My parents recently submitted my picture to the Daily News with a few lines regarding my recent deployment to Iraq. Over the past couple of weeks I have received e-mails from folks back in Robinson, most of whom I haven't spoken with for a number of years. I also received a very nice card from the Crawford County veterans' organizations. The point being, I have had pause to reflect on where I come from and the good things I still associate with Robinson and Crawford County in general.
Just about every success I have achieved has been the direct result of things I picked up while growing up in Robinson. Some of the things that I learned were from teachers. Many lessons were learned on baseball fields. Some were from people I met through my grandfather. Others were from guys who worked with my dad out at Marathon or folks I knew from hanging around the Elks Club when I was home visiting from law school. All of these experiences and relationships formed the core of the person I have become, which leads me to the point I wish to share with you - the qualities which make people good are not unique to any one place, or even the United States.
It strikes me that there are good people to be found just about anywhere you go. Iraq has proven to be no exception to this rule. After I found out that I would be deploying to Iraq, I read everything I could get my hands on regarding the country and the issues affecting it. I also read various European publications to get their perspective. I considered myself more knowledgeable than most on the security situation in Iraq. When I arrived here, I soon realized the mainstream media (both print and broadcast) was not presenting many of the points I considered crucial to the public debate surrounding our country's continued involvement in Iraq.
Let me tell you up front that I am not writing this in hope of changing (or challenging) anyone's political beliefs or feelings regarding our military involvement in Iraq. I am a professional military officer, and as such, have taken an oath which requires me to disassociate myself from the political debate and simply follow the orders of the commanders appointed over me, up to and including the President of the United States, regardless of his or her political affiliation or agenda. This is as it should be. The thing I wish to make clear is that if you are shaping your beliefs based upon what you see, hear and read in the media, you aren't getting the full picture of how things really are in Iraq.

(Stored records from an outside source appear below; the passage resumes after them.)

DFT results

According to revPBE, a neutral missing tantalum atom in Ta2Si (I4/mcm, #140) (24-atom simulation cell, Ta-rich chemical potentials) (remark: doubtful: it includes the strain energy of another functional's geometry) has a formation energy E_f of 3.06 eV.

According to SevenNet-l3i5+D3(BJ) (machine-learned potential), a neutral missing sulfur atom in Al4TeSe2S (P3m1, #156) (32-site supercell, all Δμ = 0 relative to the elemental phases) has a formation energy E_f of 3.70 eV.

According to PET-OMat-S+D3(BJ) (machine-learned potential), a neutral Sb interstitial in Sb2Se2Te (R3m) (under +2% of biaxial strain in the (0001) plane, 35-atom cell, from the pure elements) has a formation energy E_f of 1.95 eV.

According to SevenNet-l3i5 (machine-learned potential), a neutral missing oxygen atom (9-fold site) in SrCeO3 (P3m1, #156) (45-site supercell, all Δμ = 0 relative to the elemental phases) has a formation energy E_f of 3.19 eV.

At the PW91 level, a neutral missing selenium atom (site 1 of 4) in Cd5Se4Te (Cm, #8) (30-site supercell, all Δμ = 0 relative to the elemental phases) (remark: doubtful: it includes the strain energy of another functional's geometry) shows a formation energy E_f of 2.84 eV.

According to PET-MAD-S 1.6 (machine-learned potential), a neutral N-on-C antisite in Zr4CN (Cmmm) (24-atom cell, from the pure elements) has a formation energy E_f of -2.03 eV.

At the PBE+D3(BJ) level, a neutral P-on-Ga antisite in zinc-blende GaP (F-43m) (32-atom cell, P-rich) (remark: doubtful: it includes the strain energy of another functional's geometry) shows a formation energy E_f of 2.01 eV.

At the PBE level, a neutral missing arsenic atom (next to 2 Ga and 2 In) in In4Ga3As7 (P1, #1) (28-site supercell, all Δμ = 0 relative to the elemental phases) (remark: doubtful: it includes the strain energy of another functional's geometry) shows a formation energy E_f of 2.15 eV.

According to RPBE, a neutral copper interstitial in Ga5AlP6 (P1, #1) (24-site supercell, all Δμ = 0 relative to the elemental phases) (remark: doubtful: it includes the strain energy of another functional's geometry) has a formation energy E_f of 2.35 eV.

According to PET-OMat-S (machine-learned potential), a neutral missing zinc atom in Mg3ZnO4 (Cmmm, #65) (32-site supercell, all Δμ = 0 relative to the elemental phases) has a formation energy E_f of 4.97 eV.

At the MACE-MPA-0 (machine-learned potential) level, a neutral missing iron atom in FePI (Pmn2_1, #31) (24-site supercell, all Δμ = 0 relative to the elemental phases) (remark: doubtful: it relaxed to a cell whose proportions differ from the given one's by over 8%) shows a formation energy E_f of 0.39 eV.

At the LDA level, a neutral Si vacancy (site 2 of 7) in Ge5Si7 (Cm) (36-atom cell, Ge-rich) (remark: doubtful: it includes the strain energy of another functional's geometry) shows a formation energy E_f of 3.46 eV.

According to PET-OMAD-S (machine-learned potential), a neutral Sn interstitial in SnCdTe2 (R-3m) (28-atom cell, from the pure elements) has a formation energy E_f of 1.45 eV.

According to LDA, a neutral missing zirconium atom in Hf2ZrSe3Te3 (P3m1, #156) (36-site supercell, all Δμ = 0 relative to the elemental phases) (remark: doubtful: it includes the strain energy of another functional's geometry) has a formation energy E_f of 5.17 eV.

According to MACE-MPA-0 (machine-learned potential), a neutral missing lead atom in Li3Pb (Fm-3m, #225) (32-atom simulation cell, Pb-rich chemical potentials) has a formation energy E_f of 1.19 eV.

According to SevenNet-0 (machine-learned potential), neutral aluminum on the zirconium site in ZrAlB4 (Pmmm, #47) (24-site supercell, all Δμ = 0 relative to the elemental phases) has a formation energy E_f of 2.82 eV.

At the r2SCAN level, a neutral missing titanium atom (site 1 of 2) in ZrTi3O8 (C222, #21) (36-site supercell, all Δμ = 0 relative to the elemental phases) (remark: doubtful: it includes the strain energy of another functional's geometry) shows a formation energy E_f of 14.45 eV.

According to LDA, a neutral native carbon interstitial in Ti6CN5 (P-1, #2) (24-site supercell, all Δμ = 0 relative to the elemental phases) (remark: doubtful: it includes the strain energy of another functional's geometry) has a formation energy E_f of 5.46 eV.

According to PBEsol, a neutral native bromine interstitial in SrHBr (P4/nmm, #129) (24-site supercell, all Δμ = 0 relative to the elemental phases) (remark: doubtful: a label or description may not fit the structure that was computed) has a formation energy E_f of 0.86 eV.

According to MACE-MPA-0 (machine-learned potential), a neutral native tantalum interstitial in ilmenite-type LiTaO3 (40-site supercell, all Δμ = 0 relative to the elemental phases) has a formation energy E_f of 2.97 eV.

According to LDA, a neutral missing hafnium atom in HfPtSi (F-43m, #216) (24-site supercell, all Δμ = 0 relative to the elemental phases) has a formation energy E_f of 5.62 eV.

According to SCAN, a neutral missing tin atom (site 3 of 3) in CuSnO2 (Pm, #6) (24-site supercell, all Δμ = 0 relative to the elemental phases) (remark: doubtful: it includes the strain energy of another functional's geometry) has a formation energy E_f of 3.01 eV.

According to PBEsol, a neutral missing lead atom in Ru4Pb4O13 (I-4m2, #119) (42-site supercell, all Δμ = 0 relative to the elemental phases) has a formation energy E_f of 2.01 eV.

According to PET-OMat-S+D3(BJ) (machine-learned potential), neutral sulfur on the hafnium site in HfSnSSe3 (P3m1, #156) (24-site supercell, all Δμ = 0 relative to the elemental phases) has a formation energy E_f of 5.30 eV.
zirconium boride Zr2B (R3m, #160)
functional: DFT (LDA)
density of states within about 0.4 eV of the Fermi level: 0.848 states/eV per atom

Computed values

Pd8AgSn2 intermetallic [Immm] was studied in r2SCAN, where its volume equals 16.6 Å³ per atom. Ca2PdPt intermetallic [Fm-3m] was studied in r2SCAN, where its mean Bader basin volume V_Bader of Ca equals 12.9 Å3, its mean Bader basin volume V_Bader of Pd equals 26.8 Å3 and its mean Bader basin volume V_Bader of Pt equals 31.5 Å3.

| Crystal | Symmetry | System | Method | Result |
|---|---|---|---|---|
| Pd3Zn | P63/mmc | neutral Zn vacancy, 24-atom cell | PBE | mean outward displacement of first-shell atoms from the defect site -0.008 Å; maximum host-atom displacement Δr_max 0.019 Å |
| alpha-LiBi | - | - | vdW-DF-C09 | N(E) within ~0.4 eV of EF 0.336 states/eV per atom |
| FeAl | Pm-3m | (110) surface, 10.2 Å film | PBEsol | magnetization M 0.65 μB per atom |
| TiMoN | No. 156 | neutral titanium vacancy, supercell size: 27 atoms | PBEsol | N(E) within ~0.4 eV of EF 0.520 states/eV per atom |
| (111)-oriented L12-ordered PtFe3 surface | - | 4.3 Å thick film | PBEsol | theoretical energy gap 0.00 eV |
| Li4NF | No. 88 | - | PBEsol+D3 | elastic stiffness constant C11 93.97 GPa; elastic stiffness constant C12 40.61 GPa; elastic stiffness constant C13 23.87 GPa; elastic stiffness constant C33 127.3 GPa; elastic stiffness constant C44 30.69 GPa |
| ordered Hf0.75Zr0.25O2 | No. 121 | neutral hafnium interstitial, supercell size: 24 atoms | PBE | theoretical largest spacing between adjacent energy levels near the Fermi level 1.824 eV; theoretical highest occupied to lowest unoccupied eigenvalue gap 0.521 eV |
| (110)-oriented Ga2SbBi surface | No. 122 | 4.5 Å thick film | HSE06 | EA 3.62 eV |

I don't claim to be an expert in foreign relations. I know there are numerous men and women back in Crawford County who have previously served tours of duty over here. They may feel differently than I. These are just my observations from serving in Baghdad. The vast majority of Iraqis are not the screaming, AK-47-wielding militants you see on television. To the contrary, the ones I know are very kind and polite almost to a fault. The average Iraqi is not all that different from the average American, in that they want to work hard at a job that allows them to take care of their family. They want life to be better for their children than it was for them. They want to worship as they choose without fear of persecution and to spend time with their families without having to worry about being shot at or killed in their own neighborhoods.
Life is not at all easy for the average Iraqi. Good jobs, and the things that come along with them, are few and far between. The things we take for granted as Americans are a daily struggle here. Will the kids have enough to eat? Will we have electricity today? What happens if one of the kids gets sick? Will we have enough clean water in which to bathe and prepare food? Will I have to wait in line for eight hours in order to fill my gas tank? Will anybody in my family get killed or hurt today in one of the almost daily acts of random or not-so-random terrorism?

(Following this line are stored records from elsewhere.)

Computed values

1. [SiF4(OH)2]²⁻(aq) + HF(aq) ⇌ [SiF5(OH)]²⁻(aq) + H2O: PBE0-D3(BJ)/SMD//B3LYP-D4 with no outer waters (remark: not checked against measurements, and ωB97M-V/SMD's mean absolute error on binding constants is 8.1 log units) log_10 K (25 °C) 11.7
2. reaction [SiO(OH)3]⁻ + C6H6O2 ⇌ [Si(C6H4O2)(OH)3]⁻ + H2O in aqueous solution, ligand, in any protonation state: catecholate: PBE0-D3(BJ)/SMD//B3LYP-D4 with no outer waters (remark: not checked against measurements, and ωB97M-V/SMD's mean absolute error on binding constants is 8.1 log units) log_10 K (25 °C) 6.0
3. H4SiO4 binding to [TiO(H2O)5]²⁺ in water (giving [Ti(H3SiO4)(OH)(H2O)4]²⁺ + H2O), ligand, in any protonation state: silicate: PBE0-D3(BJ)/SMD//B3LYP-D4 with 12 explicit outer waters (remark: not checked against measurements, and ωB97M-V/SMD's mean absolute error on binding constants is 1.8 log units) log_10 K (25 °C) 2.7
4. the aqueous equilibrium [WO(O2)2(OH)(H2O)]⁻ + H2O2 ⇌ [WO(HO2)(O2)2(H2O)]⁻ + H2O, ligand, in any protonation state: peroxide: r2SCAN-D4/SMD//B3LYP-D4 with 12 explicit outer waters (remark: not checked against measurements, and ωB97M-V/SMD's mean absolute error on binding constants is 1.8 log units) log_10 K (25 °C) -1.0
5. reaction [Hf(OH)4(H2O)2] + H3PO4 ⇌ [Hf(HPO4)(OH)2(H2O)3] + H2O in aqueous solution, ligand, in any protonation state: phosphate: ωB97M-V/SMD//B3LYP-D4 with 12 explicit outer waters plus a DLPNO-CCSD(T) correction found without them (remark: not checked against measurements, and ωB97M-V/SMD's mean absolute error on binding constants is 1.8 log units) log_10 K (25 °C) 9.7
6. aqueous equilibrium [TiO(OH)4]²⁻ + Cl⁻ + H⁺ ⇌ [TiO2Cl(OH)]²⁻ + 2 H2O: ωB97M-V/SMD//B3LYP-D4 with 12 explicit outer waters plus a DLPNO-CCSD(T) correction found without them (remark: not checked against measurements, and ωB97M-V/SMD's mean absolute error on binding constants is 1.8 log units) log_10 K (25 °C) 3.3
7. [SiO2(OH)2]²⁻(aq) + C2H4O2(aq) ⇌ [SiO2(C2H3O2)(OH)]²⁻(aq) + H2O, ligand, in any protonation state: acetate: ωB97M-V/SMD//B3LYP-D4 with no outer waters (remark: not checked against measurements, and ωB97M-V/SMD's mean absolute error on binding constants is 8.1 log units) log_10 K (25 °C) 0.1, ΔrG⦵(25 °C) -0.7 kJ/mol
8. the aqueous equilibrium [NbF4(OH)(H2O)] + HF ⇌ [NbF5(H2O)2]: ωB97M-V/C-PCM//B3LYP-D4 with no outer waters (remark: not checked against measurements, and ωB97M-V/SMD's mean absolute error on binding constants is 8.1 log units) log_10 K (25 °C) 1.7
9. association equilibrium [MoO4]²⁻ + C2H4O2 ⇄ [MoO3(C2H3O2)(OH)]²⁻ in aqueous medium, ligand, in any protonation state: acetate: PBE0-D3(BJ)/SMD//B3LYP-D4 with 12 explicit outer waters (remark: not checked against measurements, and ωB97M-V/SMD's mean absolute error on binding constants is 1.8 log units; a species often fell apart among outer waters) log_10 K (25 °C) -3.8
10. the aqueous equilibrium [NbO(OH)4(H2O)]⁻ + C4H6O6 ⇌ [NbO(C4H4O6)(OH)2]⁻ + 3 H2O, ligand, in any protonation state: L-tartrate: ωB97M-V/SMD//B3LYP-D4 with 12 explicit outer waters (remark: not checked against measurements, and ωB97M-V/SMD's mean absolute error on binding constants is 1.8 log units) log_10 K (25 °C) 8.8, ΔrG⦵(25 °C) -50.1 kJ/mol
11. the aqueous equilibrium [VO2(OH)2]⁻ + C2H2O4 ⇌ [VO2(C2O4)(H2O)]⁻ + H2O, ligand, in any protonation state: oxalate: DLPNO-CCSD(T)/CBS//B3LYP-D4 plus ωB97M-V/SMD solvation with no outer waters (remark: not checked against measurements, and ωB97M-V/SMD's mean absolute error on binding constants is 8.1 log units; a large T1 diagnostic) log_10 K (25 °C) 10.0
12. association equilibrium [SiO2(OH)2]²⁻ + C2H2O4 ⇄ [Si(C2O4)(OH)4]²⁻ in aqueous medium, ligand, in any protonation state: oxalate: ωB97M-V/SMD//B3LYP-D4 with 12 explicit outer waters (remark: not checked against measurements, and ωB97M-V/SMD's mean absolute error on binding constants is 1.8 log units) log_10 K (25 °C) 9.5, ΔrG⦵(25 °C) -54.1 kJ/mol
13. reaction [Hf(OH)4(H2O)2] + C3H4O4 ⇌ [Hf(C3H2O4)(OH)2(H2O)3] + H2O in aqueous solution, ligand, in any protonation state: malonate: ωB97M-V/C-PCM//B3LYP-D4 with no outer waters (remark: not checked against measurements, and ωB97M-V/SMD's mean absolute error on binding constants is 8.1 log units) log_10 K (25 °C) 8.0
14. the aqueous equilibrium [SiO(OH)3]⁻ + HF ⇌ [SiF(OH)4]⁻: r2SCAN-D4/SMD//B3LYP-D4 with 12 explicit outer waters (remark: not checked against measurements, and ωB97M-V/SMD's mean absolute error on binding constants is 1.8 log units) log_10 K (25 °C) 0.9
15. reaction [TaO(OH)3(H2O)2] + HF ⇌ [TaF(OH)4(H2O)] + H2O in aqueous solution: r2SCAN-D4/SMD//B3LYP-D4 with no outer waters (remark: not checked against measurements, and ωB97M-V/SMD's mean absolute error on binding constants is 8.1 log units) log_10 K (25 °C) 11.5
16. ligand substitution in aqueous medium ([Sn(OH)4(H2O)2] + C2H5NO2 ⇄ [Sn(C2H4NO2)(OH)3(H2O)] + 2 H2O), ligand, in any protonation state: glycinate: ωB97M-V/SMD//B3LYP-D4 with 12 explicit outer waters (remark: not checked against measurements, and ωB97M-V/SMD's mean absolute error on binding constants is 1.8 log units) log_10 K (25 °C) 4.0, ΔrG⦵(25 °C) -22.7 kJ/mol
17. ligand substitution in aqueous medium ([Ti(OH)4(H2O)2] + C5H8O2 ⇄ [Ti(C5H7O2)(OH)3(H2O)] + 2 H2O), ligand, in any protonation state: acetylacetonate: DLPNO-CCSD(T)/CBS//B3LYP-D4 plus ωB97M-V/SMD solvation with no outer waters (remark: not checked against measurements, and ωB97M-V/SMD's mean absolute error on binding constants is 8.1 log units) log_10 K (25 °C) 8.1
18. ligand substitution in aqueous medium ([TaO(OH)3(H2O)2] + C2H4O3 ⇄ [Ta(C2H2O3)(OH)3(H2O)] + 2 H2O), ligand, in any protonation state: glycolate: LC-ωPBE-D3(BJ)/SMD//B3LYP-D4 with no outer waters (remark: not checked against measurements, and ωB97M-V/SMD's mean absolute error on binding constants is 8.1 log units) log_10 K (25 °C) 11.2
19. reaction of [NbO(OH)4(H2O)]⁻ with Cl⁻ and H⁺ in water to give [NbOCl(OH)3(H2O)]⁻ and H2O: r2SCAN-D4/SMD//B3LYP-D4 with 12 explicit outer waters (remark: not checked against measurements, and ωB97M-V/SMD's mean absolute error on binding constants is 1.8 log units) log_10 K (25 °C) 1.8
20. reaction [MoO2(OH)2(H2O)] + C4H6O5 ⇌ [MoO2(C4H4O5)(H2O)2] + H2O in aqueous solution, ligand, in any protonation state: L-malate: PBE0-D3(BJ)/SMD//B3LYP-D4 with 12 explicit outer waters (remark: not checked against measurements, and ωB97M-V/SMD's mean absolute error on binding constants is 1.8 log units) log_10 K (25 °C) 4.1
21. [WO4]²⁻(aq) + H2O2(aq) ⇌ [WO3(O2)]²⁻(aq) + H2O, ligand, in any protonation state: peroxide: ωB97M-V/SMD//B3LYP-D4 with no outer waters (remark: not checked against measurements, and ωB97M-V/SMD's mean absolute error on binding constants is 8.1 log units) log_10 K (25 °C) 2.8, ΔrG⦵(25 °C) -16.2 kJ/mol
22. [Sn(OH)6]²⁻(aq) + H2O2(aq) ⇌ [Sn(HO2)(OH)5]²⁻(aq) + H2O, ligand, in any protonation state: peroxide: PBE0-D3(BJ)/SMD//B3LYP-D4 with 12 explicit outer waters (remark: not checked against measurements, and ωB97M-V/SMD's mean absolute error on binding constants is 1.8 log units) log_10 K (25 °C) 2.8
23. [Sn(OH)6]²⁻(aq) + HF(aq) ⇌ [SnF(OH)5]²⁻(aq) + H2O: r2SCAN-D4/SMD//B3LYP-D4 with 12 explicit outer waters (remark: not checked against measurements, and ωB97M-V/SMD's mean absolute error on binding constants is 1.8 log units) log_10 K (25 °C) 5.7
24. formation of [RuOF3(OH)(H2O)] from [RuO2F2(H2O)] and HF in aqueous solution: PBE0-D3(BJ)/SMD//B3LYP-D4 with no outer waters (remark: not checked against measurements, and ωB97M-V/SMD's mean absolute error on binding constants is 8.1 log units) log_10 K (25 °C) -9.2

I can't even tell you the number of kids I have seen running around here who don't even own a pair of shoes. The schools are so financially poor, some kids don't even have a pencil. Every time I see stuff like this, I immediately think of my own little girls who are ages six and three. I then think to myself, "Those kids are some other guy's sons or daughters." Just the other day I saw two little girls, probably six or seven years old, walking to school holding hands. The area they were in would make the worst neighborhood in America look great. I just wondered what kind of future these little girls have ahead of them and thanked God that my girls were safe, at home in America.
Good people are good people no matter where you go. Little kids are little kids regardless of whether they are from Birds or Baghdad. Back home, I seem to remember that we helped others who were in need. As Americans, citizens of the greatest nation in the world, we should try to help others who need us most. As members of the human race, we should want to try and make things better for the other guy's kids, even if they are Iraqis. I know that if you could see what things are like first-hand, it would resonate with you as it has with me.
The bottom line is that "Joe Iraqi" only wants the opportunity to work so he can provide for his wife and kids. Right now, it is hard for most of them to find a job that will allow them to do this. There are few jobs because the economy is neither vibrant nor stable. The economy suffers, in large part, due to the lack of private and foreign investment. Investment lags because the security situation is poor. The security situation is poor because of both the frequent terrorist acts of primarily foreign Jihadists and the Iraqi Army and police forces not yet being capable of independently providing for their own internal security. That is why I am here in Iraq. That is why the American military is here.
Our collective actions in helping the Iraqi government and military back onto their feet means that those two little girls, (that but for the grace of God, were some other dad's girls), may live to see the day when the act of walking to school can be done without risk of being blown up. As an American soldier, that is the least I can do for their dad. If I were him, I would be praying there was someone out there who felt the same.